Bertrand: Has anyone said "Oh, but in Yorkshire men call other men "love"" yet?
But they do, they really do (both amazed and amused me the first time I witnessed it having moved to Yorkshire).
As with everything else context is all. So in a shop in Yorkshire, on receiving change, male shopkeeper says to female me "thanks love" - I wouldn't bat an eyelid. He might be sexist, he might not - that single word choice in that context doesn't establish it.
Same scenario in a shop in London - hell yes, I'd assume he was sexist, because "love" wouldn't be part of his everyday vocabulary, it would be an attempt to patronise me because I was a woman.

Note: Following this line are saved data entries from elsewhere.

DFT results

crystal  system  theory  remark  surface energy γ (mean of both faces, relative to the crystal and free H2O at 0 K) [J/m2]  ΔE_ads per H2O vs. the bare slab (exothermic if negative) [eV]
a free-standing (111) film of 2 cation layers cut from monoclinic (P21/c) HfO2  with 4 H2O taken up on each face per 49 Å² cell  HSE06 on r²SCAN+rVV10 geometries  the same calculation in r2SCAN+rVV10 missed its lab check  -0.07  -1.057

Computed values

1. As4KNa3Pt4S8 in P1, #1: rev-vdW-DF2 magnetic moment 0.0 μB per atom
2. (010)-oriented MgMoNaO6Y surface in Pc, #7: DFT-r2SCAN ionization energy 6.8 eV
3. SrCu2O2 in Immm: DFT-HSE06 calculated least direct gap 2.66 eV, calculated band gap with spin-orbit coupling 2.55 eV; vs experiment: SrCu2O2 (tetragonal, I41/amd): optical gap = 3.3 eV (direct, approximate)
4. WReCo2B2 in Pmn21: DFT-r2SCAN density 14.21 g/cm³, energy above competing phases 0 meV/atom, cohesive energy 6.53 eV/atom, states at Fermi level 0.46 per eV per atom
5. As4Cd2Ge in Pnma, #62: DFT-HSE06 calculated band gap 0.7 eV
6. BaSi4O9 in P321: DFT-r2SCAN shear modulus 74 GPa, Young's modulus 186 GPa
7. CrGeO8Te in C2221, #20: DFT-HSE06 calculated band gap 3.4 eV
8. NiPSe in Pbcn, #60: r2SCAN+rVV10 bulk modulus 69 GPa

LAK ΔSCF on r2SCAN geometries run on amorphous HfO2 film between (111)-oriented platinum electrodes, Pt atom (bonded to 1 O at 2.10 Å and 8 Pt at 2.70 to 2.98 Å; in the electrode's outer plane) in a stack (remark: atoms' shifts narrowly missed their lab check; one small model of the interface; the stack has a lower, rebuilt form) finished: core-level Pt 4f binding-energy shift (relative to the mean line inside the electrode) = 0.25 eV
PBEsol ΔSCF on r2SCAN geometries run on β-Si3N4 [P63/m], interstitial Pt, charge -2, atom: Pt with 5 Si at 2.47 to 3.10 Å and 9 N at 2.65 to 2.97 Å, part of the defect (remark: such values missed their lab check, which had only other elements; less sure, as charge may have moved towards the hole) finished: core-level Pt 4f binding-energy shift (relative to Pt on Si's site at charge 0) = -4.75 eV
r2SCAN ΔSCF run on amorphous Al2O3 film between (111)-oriented platinum electrodes, Pt atom (bonded to 9 Pt at 2.70 to 2.84 Å and 2 Al at 2.83 to 2.96 Å; in the electrode's outer plane) in a stack (remark: atoms' shifts narrowly missed their lab check; one small model of the interface) finished: core-level Pt 4f binding-energy shift (relative to the mean line inside the electrode) = -0.03 eV
PBEsol ΔSCF on r2SCAN geometries run on alpha-Al2O3 [R-3c, rhombohedral], Pt interstitial defect, charge 0, atom: Pt with 3 O at 1.91 to 2.37 Å and 4 Al at 2.20 to 2.43 Å, part of the defect (remark: such values missed their lab check, which had only other elements) finished: core-level Pt 4f binding-energy shift (relative to Pt on Al's site at charge +1) = -4.25 eV
PBEsol ΔSCF on r2SCAN geometries run on amorphous ZrO2 film between (111)-oriented platinum electrodes, Pt atom (bonded to 9 Pt at 2.73 to 2.83 Å; in the electrode's outer plane) in a stack (remark: atoms' shifts narrowly missed their lab check; one small model of the interface) finished: core-level Pt 4f binding-energy shift (relative to the mean line inside the electrode) = -0.21 eV, initial-state part of the Pt 4f shift (relative to the mean line inside the electrode) = -0.38 eV, final-state (screening) part of the Pt 4f shift (relative to the mean line inside the electrode) = 0.17 eV
LAK ΔSCF on r2SCAN geometries run on amorphous SiO2 between Pt(111) electrodes, Pt atom (bonded to 9 Pt at 2.69 to 2.83 Å; in the electrode's outer plane) in a stack (remark: atoms' shifts narrowly missed their lab check; one small model of the interface; the stack has a lower, rebuilt form) finished: core-level Pt 4f binding-energy shift (relative to the mean line inside the electrode) = -0.38 eV
HSE06 ΔSCF on r2SCAN geometries run on monoclinic ZrO2 [P21/c], Pt on Zr's site, charge 0, atom: Pt with 6 O at 1.98 to 2.14 Å, part of the defect (remark: such values missed their lab check, which had only other elements) finished: core-level Pt 4f binding-energy shift (relative to Pt on Zr's site at charge -2) = 3.22 eV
crystal	symmetry	case	method	surface energy [J/m2]
tetragonal Zr2Cu(112) surface	#139	-	r²SCAN	1.9
hexagonal TiCu5(11-21) surface	#189	-	r²SCAN	1.9
tetragonal ZnInGaSe4(101) surface	#82	-	r²SCAN	0.5
Na3BP2	P21/c	(11-1) surface	r²SCAN	0.4
Mg6IrBi2	P-62m	(21-30) surface	r²SCAN	0.6
Sr2Ge3	Cmcm	(010) surface	r²SCAN	0.4
stillwellite-type PbBPO5(11-20) surface	-	-	r²SCAN	0.5
monoclinic ordered Bi2Te2.5S0.5(100) surface	#8	-	r²SCAN+D4	0.1
Ga2SiTe	I-42d	(101) surface	r²SCAN	0.7
monoclinic BaY2F8(001) surface	#12	-	r²SCAN	0.6
tetragonal Tm2In3(210) surface	#83	-	r²SCAN	1.0
tetragonal SrCdSi2P4(110) surface	#82	-	r²SCAN	0.6
orthorhombic Co7Ni2(311) surface	#63	-	r²SCAN	2.5
tetragonal BiIn3Te2(001) surface	#139	-	r²SCAN+rVV10	0.5
Cs4O	I41/amd	(411) surface	r²SCAN+rVV10	0.1
cubic LaPd3Se4(221) surface	#223	-	r²SCAN	0.7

crystal	symmetry	system	functional	remark	result
Mg6SnO8	Fm-3m, #225	+1.5% isotropic strain within the (001) plane	hybrid DFT (HSE06)	-	calculated smallest direct gap 5.398 eV; energy relative to the unstrained cell 3.458 meV/atom; mean in-plane stress, positive in tension 3.580 GPa
HfH2S2	C2/m	-	HSE06+D3(BJ)	doubtful: it includes the strain energy of another functional's geometry	energy of formation -1.08 eV per atom
NaAg2TlSe2	P-3m1, #164	-	GAM	doubtful: the gap is so narrow that the bands may be crossed or inverted	calculated band gap 0.11 eV
AgLaSe2	R-3m	-	MACE-MPA-0 (machine-learned potential)	-	elastic constant C44 10.80 GPa; Poisson's ratio (Hill average) 0.360; longitudinal speed of sound in a polycrystal 3.335 km/s; transverse speed of sound in a polycrystal 1.560 km/s; elastic Debye temperature 175.6 K
TiPtGe	P4/nmm	-	DFT (r2SCAN)	-	volume 18.5 Å³ per atom
TiCo2Ni	I-4m2, #119	-	DFT (PBEsol)	-	net moment 0.51 μB per atom
C3H3BrN2O3	P21/m	-0.5% biaxial strain in the (001) plane	rVV10	-	energy relative to the unstrained cell 0.055 meV/atom; mean in-plane stress, positive in tension -0.109 GPa
CaPdGe	P21/c, #14	-	hybrid DFT (HSE06)	-	energy of formation -0.86 eV per atom
BaSbH	P1, #1	+3% isotropic strain within the (010) plane	DFT (r2SCAN)	-	calculated smallest direct gap 0.618 eV
InAlS2	I-42d, #122	-	TASK	-	hole mass (harmonic mean over directions) 0.661 m_e
Sn2HfBr8	C2/m, #12	-	hybrid DFT (HSE06)	-	calculated smallest direct gap 3.167 eV
Sr3Ge2O7	Cmcm, #63	same cell size and shape as Sr3Sn2O7	hybrid DFT (HSE06)	-	calculated band gap 2.16 eV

Computed values

Crystal & Space group & Case & Functional & Result \\
\hline
Cr1 N2 Ti1 & P4/mmm, No. 123 & at the lattice parameters of CrZrN$_{2}$ & DFT (PBE) & density of states within about 0.2 eV of the Fermi level 0.436 states/eV per atom; mean Fermi velocity 4.560 10⁵ m/s; spin polarisation near the Fermi level 5.31 %; shear modulus (Hill average) 99.90 GPa; Young's modulus (Hill average) 232.5 GPa; elastic constant C11 275.7 GPa \\
GaAl2 & P-3m1 & - & PBE+D3(BJ) & density of states within about 0.2 eV of the Fermi level 0.380 states/eV per atom; mean Fermi velocity 14.37 10⁵ m/s \\
Al5 Au1 S8 & F-43m, No. 216 & - & PBE0 & calculated band gap 2.75 eV \\
C1 Ge7 Pb2 Si6 & P3m1, No. 156 & at 1 gigapascals & DFT (PBEsol) & volume 21.5 Å³ per atom \\
Hf1 Si6 Ta2 & C222, No. 21 & - & rSCAN & density of states within about 0.2 eV of the Fermi level 0.202 states/eV per atom \\
dibarium titanate & I4/mmm, No. 139 & at the lattice parameters of Sr$_{2}$TiO$_{4}$ & DFT (PBEsol) & elastic constant C33 399.7 GPa; elastic constant C44 19.39 GPa \\
Ni1 Pd1 Pt2 Si4 & Pm, No. 6 & - & DFT (PBEsol) & formation energy -0.66 eV per atom \\
Au2 Bi1 Co1 In1 & P3m1, No. 156 & at the lattice parameters of CoAu$_{2}$InSb & DFT (PBE) & mean distance to the nearest neighbour 2.767 Å; mean distance from the Bi site to its 11 nearest neighbours 3.177 Å \\
Au3 In2 & C2/m, No. 12 & - & DFT (PBEsol) & formation energy -0.15 eV per atom \\
Be2 N4 Si1 Sn1 & Aem2, No. 39 & - & SevenNet-0+D3(BJ) (machine-learned potential) & volume 9.5 Å³ per atom \\
W2S3Se & P3m1 & +1% biaxial strain in the (0001) plane, other dimensions held & PET-OMAD-S+D3(BJ) (machine-learned potential) & energy relative to the unstrained cell 3.300 meV/atom; mean in-plane stress, positive in tension 3.027 GPa \\
ruthenium monosilicide & Fm-3m, No. 225 & - & MACE-MPA-0 (machine-learned potential) & energy relative to the P213 structure 657.4 meV/atom \\
Y2Ti2O3S3 & P-4m2 & at 7.5 GPa & DFT (PBE) & net magnetic moment 0.10 μB per atom \\
Br6 Hg1 K2 Zn1 & P4/mmm, No. 123 & at 4.5 gigapascals & PET-OMAD-S (machine-learned potential) & volume 27.4 Å³ per atom \\
Ge1 O8 Sn3 & C2/m, No. 12 & - & PET-OMat-S (machine-learned potential) & volume 11.9 Å³ per atom \\
S4 Sn1 Ta1 & P2/m, No. 10 & - & PBE+D3(BJ) & density of states within about 0.2 eV of the Fermi level 0.409 states/eV per atom \\
Ga3 In1 N6 Sc2 & Pm, No. 6 & (010) in-plane biaxial strain of +1.5%, no out-of-plane cell relaxation & DFT (PBEsol) & mean distance to the nearest neighbour 2.158 Å; shortest distance from Sc to its first shell of neighbours 2.197 Å; longest distance from Sc to its first shell of neighbours 2.318 Å \\
MgZnO2 & P-4m2 & -1% biaxial strain in the (001) plane & rigid-ion Morse (force field) & volume 11.8 Å³ per atom \\
SnSi11 & P-4m2 & +3% biaxial strain in the (001) plane, other dimensions held & DFT (PBEsol) & energy relative to the unstrained cell 22.50 meV/atom; mean in-plane stress, positive in tension 5.360 GPa \\
PdCo2P2O8 & P21/c & - & PBE+U & largest spin moment on one atom 2.780 μB \\
Co3 Cu3 Pt2 & P4mm, No. 99 & ε$_{biax}$ = -3% in the (001) plane & DFT (PBE) & density of states within about 0.2 eV of the Fermi level 0.857 states/eV per atom; spin polarisation near the Fermi level -51.13 %; largest spin moment on one atom 1.730 μB \\
InBa2NbO6 & P4/mmm & at 1.5 GPa & rSCAN & calculated smallest direct gap 1.758 eV \\
Ga1 Sn1 Y1 & P-62m, No. 189 & - & PET-OMAD-S (machine-learned potential) & lowest optical phonon at the zone centre (negative if imaginary) 43.25 cm⁻¹ \\
Fe2 Ni1 & Fd-3m, No. 227 & - & EAM (force field) & energy relative to the Cmme structure 238.0 meV/atom \\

Simulation summary

* chalcopyrite cadmium germanium arsenide, under 2 GPa: hybrid DFT (HSE06) computed lowest direct bandgap 0.637 eV; vs experimental value: CdGeAs2 (chalcopyrite, I-42d) at ambient pressure: band gap = 0.55 eV
* CuHg₂AlSe₄ (I-42m, tetragonal): hybrid DFT (HSE06) computed lowest direct bandgap 0.853 eV
* Pb₂MgI₆ (P-31m, trigonal): DSH computed lowest direct bandgap 3.858 eV
* LiGaS2 (I-42d): hybrid DFT (HSE06) computed lowest direct bandgap 4.257 eV; vs experimental value: LiGaS2 (Pna21): band gap = 4.15 eV
* Y₂CF₂ (P-3m1, trigonal): hybrid DFT (HSE06) computed lowest direct bandgap 2.166 eV
* MgCd2Zn3O6 (R3): HISS computed lowest direct bandgap 3.142 eV, hole conductivity effective mass (directional harmonic mean) 0.924 m₀
* La₂Te₃ (lanthanum(III) telluride) (R-3c, rhombohedral): hybrid DFT (HSE06) computed lowest direct bandgap 2.461 eV, hole conductivity effective mass (directional harmonic mean) 0.513 m₀; vs experimental value: La2Te3 (I-43d): band gap = 1.4 eV
* KIF (I4/mmm, tetragonal): DFT (PBEsol) computed lowest direct bandgap 1.316 eV
* ordered Ge₀.₅Si₀.₅C (P-4m2, tetragonal), (001) biaxial strain, ε∥ = +3%, ε⊥ = 0: DFT (PBEsol) computed lowest direct bandgap 1.694 eV
* alpha-quartz silica (P3₂21, trigonal), uniaxial strain ∥ [0001]: +1.5%, transverse dimensions constant: GLLB-SC computed lowest direct bandgap 10.16 eV; vs experimental value: unstrained SiO2 (P42/mnm): optical gap = 8.75 eV (single crystal, 290 K, optical absorption threshold)
* InGaBP₃ (P3m1, trigonal), -0.5% (0001) biaxial strain: hybrid DFT (HSE06) computed lowest direct bandgap 0.936 eV, energy difference ΔE with respect to the unstrained lattice 0.569 meV per atom, mean biaxial stress (tension positive) -0.927 GPa
* MgAs₄O₈ (P-1, triclinic): DFT (LDA) computed lowest direct bandgap 1.675 eV
* SbNO (I2₁2₁2₁, orthorhombic): Hartree-Fock computed lowest direct bandgap 10.23 eV
* Cs₂HgSe (Fm-3m, cubic): mTASK computed lowest direct bandgap 3.525 eV
* MgBeSi₂P₄ (I-4, tetragonal): PBEsol+D3(BJ) computed lowest direct bandgap 1.267 eV
* orthorhombic magnesium silicon nitride (Pna2₁, orthorhombic), +1.6% (001) biaxial strain: hybrid DFT (HSE06) computed lowest direct bandgap 5.703 eV; vs experimental value: MgSiN2 (Pna21): smallest direct gap = 6.35 eV (film, optical transmittance)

First-principles data

Formula, Symmetry, measured, Functional, Mean atomic volume [Å³ per atom]
orthorhombic gallium selenide Ga₂Se₅, Pnnm, -, r²SCANh, 25.9
FeNiAs6, C2/m, -, r²SCAN, 17.5
triclinic Fe₃Be₄Zn₅Si₆O₂₄, P1, -, r²SCAN+U, 10.2
rhombohedral ordered Sn₀.₅Ge₀.₅Te, R3̄m, -, r²SCAN, 31.8
monoclinic Sn₅AlLuCa₂Sr₃O₁₈, P2₁/m, -, HSE06, 12.2
Ba3Al2Sb4, Pnnm, -, r²SCAN, 37.0
triclinic Al₃Y₃La₃LiSe₁₄, P1, -, r²SCAN+rVV10, 24.4
rhombohedral lead lutetium tantalum oxide Pb₂LuTaO₆, R3, -, r²SCAN, 14.3
CaMn2Si2, I4/mmm, -, r²SCAN, 17.6
BeSiN2, P-4m2, BeSiN2 (Pna21): volume 8.36 Å³/atom (diffraction), HSE06, 8.2
GeS2, P-3m1, GeS2 (I-42d): volume 22.88 Å³/atom (diffraction), HSE06+D3, 18.8
monoclinic Sc₂LaBaTlS₆, Cc, -, r²SCAN, 24.8
triclinic bismuth zirconium titanium oxide Bi₈Zr₃Ti₅O₂₈, P1, -, HSE06, 13.7
Ni7Fe2S8, R-3m, -, r²SCAN, 15.2
TaIrGe, F-43m, -, r²SCAN, 17.9
LiVFeGe, F-43m, -, r²SCAN, 12.0
tetragonal intermetallic CaCu₄Cd₂, I4/mmm, -, r²SCAN, 16.9
monoclinic Li₆C₃Cl₂, P2₁/c, -, HSE06, 12.9
tetragonal magnesium cadmium arsenide Mg₂CdAs₂, I4₁/acd, -, r²SCAN, 24.3
tetragonal barium oxide Ba₃O₂, P4/nmm, -, r²SCAN+rVV10, 27.2
rhombohedral NbSi₂P₄, R3m, -, r²SCAN+D4, 19.3
trigonal silver indium rhodium oxide Ag₂InRhO₄, P3̄1m, -, HSE06, 13.7
monoclinic sodium erbium oxide NaErO₂, C2/c, volume 13.46 Å³/atom (diffraction), r²SCAN, 13.1
trigonal strontium lanthanum oxide Sr₂LaO₃, P3̄m1, -, r²SCAN, 17.1
tetragonal intermetallic Sc₂RhIn, P4/mmm, -, r²SCAN, 19.6
hexagonal lithium iridium tin silicide LiIr₂SnSi₂, P6₃/mmc, -, r²SCAN, 14.9
rhombohedral zinc vanadium oxide Zn₃V₂O₈, R3̄m, -, r²SCAN, 11.0
α-PbO2-type ZnF₂, -, ZnF2 (P42/mnm): volume 11.56 Å³/atom (diffraction), HSE06, 11.6
rhombohedral intermetallic TiW₆Re₃, R3̄m, -, r²SCAN, 15.5
Zn2AsI, I-42d, -, r²SCAN, 27.3
rhombohedral Ac₄SbS₃, R3̄m, -, r²SCAN, 31.0
orthorhombic barium dysprosium silver telluride BaDyAgTe₃, Cmcm, -, r²SCAN+rVV10, 31.9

When a short-circuited metal-ferroelectric-metal stack of orthorhombic Pca2_1 ZrO2(001) with NiO2-terminated LaNiO3(001) on both sides (8 cation planes thick, cubic perovskite LaNiO3 strained to fit the film, abrupt single-domain model, polarization counted from cubic fluorite, at the interface that the polarization points away from) is calculated with r2SCAN+rVV10 (remark: not checked against measurements; the electrode is strained by up to 5.7%; an electrode reconstructed), the number of contacts from film Zr to electrode Ni, normalized by interface area is 15.0 per nm², the smallest interatomic separation between film-side Zr and electrode-side Ni is 3.15 Å and the average Zr(film)–Ni(electrode) contact distance is 3.37 Å.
Task: estimate the PBEsol result for TiMoAlC (P-3m1) (+2% biaxial strain in the (0001) plane).
Answer: density of states within about 0.2 eV of the Fermi level 0.293 states/eV per atom, energy relative to the unstrained cell 10.52 meV/atom and mean in-plane stress, positive in tension 6.370 GPa

Task: estimate the r2SCAN result for TiO2 (P6_222, hexagonal) (remark: doubtful: it includes the strain energy of another functional's geometry).
Answer: energy relative to the P3121 structure 0.04 meV/atom

Q: What does PBEsol give for Ga3PAs2 (Cm)?
A: The density is 4.958 g/cm³, the mean distance to the nearest neighbour is 2.393 Å, the lattice constant a is 6.838 Å, the lattice constant b is 11.85 Å, the lattice constant c is 6.840 Å and the β of the conventional cell is 109.4 °.

Measurements on YTaO4 (C2/c) at ambient pressure find a band gap of 5.0 eV (transmittance).
Task: estimate the PBEsol result for YTaO4 (P-4m2, tetragonal) (under an applied pressure of 10 GPa).
Answer: calculated smallest direct gap 2.841 eV

Task: estimate the HSE06 result for ScF3 (R-3c) (on the lattice of InF3).
Answer: calculated smallest direct gap 8.740 eV

Q: What does revPBE give for MgZn2O3 (P3m1, trigonal) (P3m1 ordering, 17% unlike pairs) (remark: doubtful: it includes the strain energy of another functional's geometry)?
A: The energy relative to the P63mc order is 2.132 meV/atom.

Task: estimate the PET-OMAD-S (machine-learned potential) result for ZrWC (P3m1, trigonal).
Answer: shear modulus (Hill average) 76.29 GPa, Young's modulus (Hill average) 204.4 GPa, elastic constant C11 372.0 GPa, elastic constant C12 118.2 GPa, elastic constant C13 138.5 GPa and elastic constant C33 375.0 GPa

Task: estimate the rVV10 result for Ga2B4N5As (Cm, monoclinic).
Answer: volume 13 Å³ per atom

[PBE+D3(BJ)] Mo3TaS6Se2 (P3m1), neutral Mo vacancy (site 3 of 3), 36-atom cell: DOS within ~0.4 eV of EF = 0.394 states/eV per atom
[DFT-PBEsol] Fe (R-3m, #166), Co_Fe, biaxial ε∥ = +4.5% on (111), 3.12% Co: cell length a = 4.115 Å, c-axis length = 2.375 Å, doped-site bond distance d_avg, averaged over the 8 nearest neighbours = 2.466 Å, volumetric strain based on volume per atom = 0.180 %
[DFT-PBE] NbSiC2 (P3m1, #156), (11-20)-oriented surface, 9.7 Å thick layer: DOS within ~0.2 eV of EF = 0.384 states/eV per atom
[PET-OMat-S (machine-learned potential)] Ag3Na5O4 (I4/mmm, #139), neutral Na_Ag (site 1 of 2), 24-atom simulation cell, with respect to the elemental phases: defect formation energy = -1.28 eV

| Crystal | Space group | Case | Theory | Remark | Substitution energy [eV] |
|---|---|---|---|---|---|
| Pd1 Si1 Ti1 | #62 | aluminum substitutional on silicon, 1 in 8 | mBEEF | doubtful: it includes the strain energy of another functional's geometry | 0.71 |
| Ba2 Ca1 Sr1 | #99 | magnesium substitutional on barium (next to 8 Ba, 4 Ca and 2 Sr), 1 in 16 | BLYP | doubtful: it includes the strain energy of another functional's geometry | 0.17 |
| Cd3 S1 Se2 | #157 | phosphorus substitutional on selenium (site 2 of 2), 1 in 12 | hybrid DFT (HSE06) | doubtful: it includes the strain energy of another functional's geometry | 2.93 |
| ferroelectric LiNbO₃ | #161 | bromine substitutional on oxygen, 1 in 24 | DFT (r2SCAN) | - | 5.03 |
| Sr3Ta2O7 | I4/mmm | Bi substituting for Ta, 1 in 4 | hybrid DFT (HSE06) | - | 4.26 |
| Ca2 Mg9 Sr1 | #166 | scandium substitutional on calcium, 1 in 8 | DFT-PBEsol | - | 0.67 |
| CaNb3O6 | Immm | Cl substituting for O (site 3 of 3), 1 in 24 | DFT (r2SCAN) | - | 4.41 |
| Al1 Cu2 Ti1 | #225 | zirconium substitutional on titanium, 1 in 8 | WC | doubtful: it includes the strain energy of another functional's geometry | -0.05 |
| Nb1 Ru6 Ta1 | #139 | lead substitutional on tantalum, 1 in 4 | DFT-PBEsol | doubtful: it relaxed to a cell whose proportions differ from the given one's by over 8% | 2.94 |
| B2 CoFe | - | tungsten substitutional on cobalt, 1 in 16 | DFT (r2SCAN) | - | 1.82 |
| Al3 In2 P3 Sb2 | #160 | cadmium substitutional on indium (next to 1 P and 3 Sb), 1 in 8 | DFT (r2SCAN) | - | 0.03 |
| beta-Ta₂N | - | silver substitutional on tantalum, 1 in 18 | DFT-PBEsol | - | 3.37 |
Calculated properties

Li₄P₂Sr (10-11) surface [R-3m] by r²SCAN -> surface energy 0.6 J/m2
Rb2Mg(H2P2O7)2·2H2O [P-1] by r2SCAN+rVV10 -> shear modulus 15 GPa, Young's modulus 36 GPa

Calculated properties

Compound, Symmetry, Case, Method, Remark, Result, experiment
Ti3CoPt2Ge3, R32, -, HSEsol, -, calculated band gap 0.0 eV, -
La6InAgZn4, #139, [001] axis strained uniaxially by +2.4%, r²SCAN, -, mean transverse strain -0.928 %, -
lead(IV) oxide (PbO2), #141, -, r²SCAN, -, lattice constant a 4.228 Å; lattice constant c 10.75 Å; density 8.271 g/cm³; mean distance to the nearest neighbour 2.171 Å; shortest distance from Pb to its first shell of neighbours 2.171 Å; longest distance from Pb to its first shell of neighbours 2.176 Å, PbO2 (phase not stated): density = 9375 kg/m³ (tetragonal)
CuPN2, I-42d, -, GGA-PBEsol, without LO-TO splitting, highest zone-center phonon frequency 976 cm⁻¹, -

Professional scenario in Yorkshire where everyone is expected to be on their best "RP" behaviour - if a male manager called me "love", in this context I'd assume he was being sexist.
I now live in the South West - my next door neighbour occasionally greets me with "Alroight, moi lover?" Now that is disturbing (for me, because of my background - he on the other hand genuinely doesn't mean anything by it...) The slightly slimey neighbour opposite on the other hand, who doesn't ever call me that because he's from the SE, but greets me with "'Ello darlin'" - now that's creepy on all levels - because he is a bit creepy and does want into my knickers (friends on the street have confirmed my reading of the situation).
Yes, sometimes words just are regional variations. And sometimes they are creepy. And women have incredibly finely honed twat-dars, developed over decades of having to deal with creeps. Which is why I have no difficulty distinguishing between the Yorkshireman wishing me a cheery good day in his normal dialect, and a Londoner saying the same word and being creepy as fuck.